The redefining of Québec’s identity on a basis other than the tired “Us” vs “Them” was threatening English Montreal’s power base and had to be reversed. That’s what the Montreal Gazette tried to do last Saturday with it’s controversial headline last Saturday aimed directly at French Canadians.
The “Get informed. Learn English. Be nice to Muslims.” Headline was a desperate attempt to drive a wedge between what some call “cultural communities” and the French-speaking majority.
Today, again, the National Post’s Daniel Goldbloom blows hot air into that old Anglo obsession of the ethnically pure French-Canadian: “The mainstream sovereigntist line that the term “Québécois” refers to everyone living inside of Quebec’s borders is a lovely idea that simply isn’t true. The boundary between “us” and “them” in Quebec in general — and the separatist movement in particular — has never strayed from linguistic lines.”

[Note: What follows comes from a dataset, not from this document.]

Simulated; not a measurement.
{"material": "amorphous Sb₂₁Se₇₉", "nominal_atomic_percent": {"Sb": 21.0, "Se": 79.0}, "how_its_cells_were_made": "A learned potential (a NEP) cooled 6 melts of about 100 atoms (starting temperature 1200 K) at 0.7 K/ps, under 0.3 GPa, and another, PET-MAD, annealed them. VASP, in r²SCAN+rVV10 without spin, then relaxed each glass's atoms and volume at 0 K. The melts were cooled under a load, which was chosen to bring six trial glasses near their measured densities. So fast a quench leaves more disorder than a real glass has, and the composition may really crystallise or unmix.", "cell": "Number 3 of 6. One cell's values scatter about the glass's.", "atoms_in_the_cell": {"Sb": 22, "Se": 81}, "structure": {"method": "A learned potential's quench, last relaxed in r²SCAN+rVV10 by our DFT code.", "cubic_cell_side_angstrom": 14.641, "positions_angstrom": {"Sb": [[2.92, 9.95, 7.65], [14.11, 8.78, 11.49], [13.82, 9.0, 7.62], [13.96, 6.21, 5.32], [3.08, 5.67, 2.14], [12.85, 5.4, 9.81], [6.52, 9.64, 1.21], [9.5, 7.01, 0.74], [9.87, 9.31, 6.67], [2.68, 4.52, 6.08], [8.23, 4.86, 4.56], [8.78, 7.47, 11.06], [5.31, 1.83, 5.72], [10.67, 12.23, 4.25], [11.45, 2.78, 11.76], [7.81, 0.13, 3.78], [6.26, 4.97, 8.55], [5.17, 7.19, 11.49], [8.1, 12.81, 7.19], [12.46, 12.27, 0.99], [3.35, 11.52, 1.04], [0.19, 13.09, 6.14]], "Se": [[0.46, 13.53, 12.41], [0.67, 13.4, 0.11], [6.27, 12.27, 2.14], [8.61, 8.61, 13.52], [1.29, 10.92, 5.14], [12.71, 1.59, 0.15], [9.5, 5.6, 6.71], [4.38, 3.75, 12.47], [5.95, 13.88, 5.33], [8.13, 2.02, 11.51], [1.58, 0.71, 6.28], [12.16, 7.07, 11.73], [13.62, 13.44, 3.59], [4.19, 9.28, 2.55], [5.46, 14.44, 9.92], [9.61, 11.07, 8.53], [12.31, 13.78, 6.78], [13.89, 3.66, 11.5], [3.36, 9.6, 10.29], [2.43, 8.33, 13.89], [0.69, 1.62, 8.24], [0.57, 7.61, 9.42], [4.19, 6.39, 9.17], [14.1, 5.89, 2.79], [7.26, 2.35, 13.62], [12.78, 13.28, 12.1], [0.9, 11.11, 2.84], [6.74, 8.96, 10.46], [3.68, 2.99, 10.34], [1.43, 10.48, 14.23], [2.46, 5.07, 13.03], [12.22, 11.28, 13.18], [10.5, 5.32, 3.21], [3.3, 1.57, 0.26], [10.99, 2.93, 3.22], [13.09, 2.54, 2.3], [4.39, 14.31, 14.02], [11.94, 10.12, 5.23], [7.18, 5.45, 11.47], [9.2, 1.37, 5.71], [3.4, 11.71, 11.27], [10.12, 0.12, 9.37], [12.26, 0.99, 10.0], [0.35, 7.3, 13.43], [2.99, 14.25, 3.36], [7.35, 7.26, 3.92], [14.24, 3.62, 5.44], [2.76, 3.59, 3.65], [10.16, 4.73, 14.03], [3.31, 0.68, 10.36], [0.02, 8.24, 2.71], [4.82, 8.68, 6.28], [10.43, 4.38, 10.0], [6.25, 2.16, 3.35], [4.88, 10.33, 4.61], [6.64, 6.6, 0.36], [8.95, 14.37, 11.32], [9.09, 2.96, 0.4], [6.29, 11.34, 8.23], [0.79, 12.35, 8.67], [13.41, 11.22, 9.0], [1.58, 4.33, 0.42], [4.17, 12.22, 7.6], [7.51, 2.06, 7.19], [7.91, 6.91, 7.88], [10.12, 11.45, 1.82], [12.58, 0.53, 4.88], [1.7, 0.68, 1.86], [5.3, 4.99, 5.96], [5.03, 10.26, 13.89], [12.5, 9.12, 2.12], [11.99, 7.88, 0.21], [5.54, 12.69, 11.48], [5.38, 4.79, 1.22], [9.32, 8.27, 3.24], [1.82, 6.92, 5.68], [11.54, 8.12, 8.42], [8.31, 11.35, 4.99], [11.16, 14.54, 0.62], [6.48, 13.86, 0.42], [13.37, 2.8, 7.48]]}}, "density": {"method": "The volume that VASP's r²SCAN+rVV10 gave after the learned potential's quench.", "known_error": "It was about 4% under the measured density in 32 chalcogenide glasses and films.", "g_per_cm3": 4.8}, "thermal_conductivity": {"method": "Calculated by the harmonic theory of Allen and Feldman, in r²SCAN+rVV10 without spin, by our plane-wave PAW DFT code. That relaxed the cell's atoms again at its volume, to 0.003 eV/Å, and found its force constants by perturbation theory, at 300 eV and Γ. They were interpolated to 4×4×4 wavevectors, with the long-ranged forces of the Born charges. A mode's diffusivity sums its couplings to the others by the heat flux, and we gave that sum's delta function a Gaussian's standard deviation of 0.32 meV, which is four spacings of the lower half of the modes. The modes have Bose–Einstein statistics, and the structure is frozen at every temperature. Anharmonicity, the long free paths of sound waves, any electrons' heat and a film's interfaces are left out.", "known_error": "It usually reads low, and it failed its check on changes. For about 35 chalcogenide glasses and films at room temperature, it gave a median of about 0.75 of the measured value, and 0.6 to 1.15 for eight in ten. Most bulk selenides read about 0.7, as did Ge₂Sb₂Te₅, the best-measured film, while one laboratory's films and two Te-rich glasses mostly read high. It followed the changes among bulk Ge–Ga–Se glasses, but among like tellurides it did worse than assuming none. Other temperatures are unchecked, and many such glasses soften or crystallise below 600 K.", "at_300_k_w_per_m_k": 0.135, "along_x_y_and_z_at_300_k_w_per_m_k": [0.124, 0.153, 0.129], "by_temperature_w_per_m_k": {"100 K": 0.125, "150 K": 0.131, "200 K": 0.133, "250 K": 0.134, "300 K": 0.135, "400 K": 0.136, "500 K": 0.136, "600 K": 0.136}}, "dielectric_response": {"method": "Perturbation theory in r²SCAN+rVV10 by our DFT code, on one shifted k-point, with the ions' part from the harmonic modes at Γ. One soft mode can dominate that part in a cell.", "known_error": "These weren't checked against measurements, and defect levels in a quenched cell's gap can inflate them. In 99 chalcogenide cells the electronic constant was a median 6% above that of a method in VASP, and the static one 9%. In this cell, the program warned that the k-points may be too few for this response.", "electronic_dielectric_constant": 11.7, "static_dielectric_constant": 20.7, "mean_born_charges_e": {"Sb": 2.95, "Se": -0.8}}, "run_times": ["r²SCAN+rVV10 relaxation, perturbation theory with a field and Allen–Feldman sums in our DFT code (103 atoms): 1,165 s on 16 vCPUs (AMD EPYC)."]}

It’s bait. Nasty bait. It’s a revolting attempt to define the debate on the racist idea of a so-called ethnic Québécois.
The Québec Anglo media has a unhealthy obsession with ethnicity and race that it systematically tries to project onto the independence movement.
But guess what, the only group that benefits from that definition of Québec based on ethnicity is the Anglos who use that tired scarecrow to artificially enlarge their constituency and morally excuse themselves for living in a segregated society.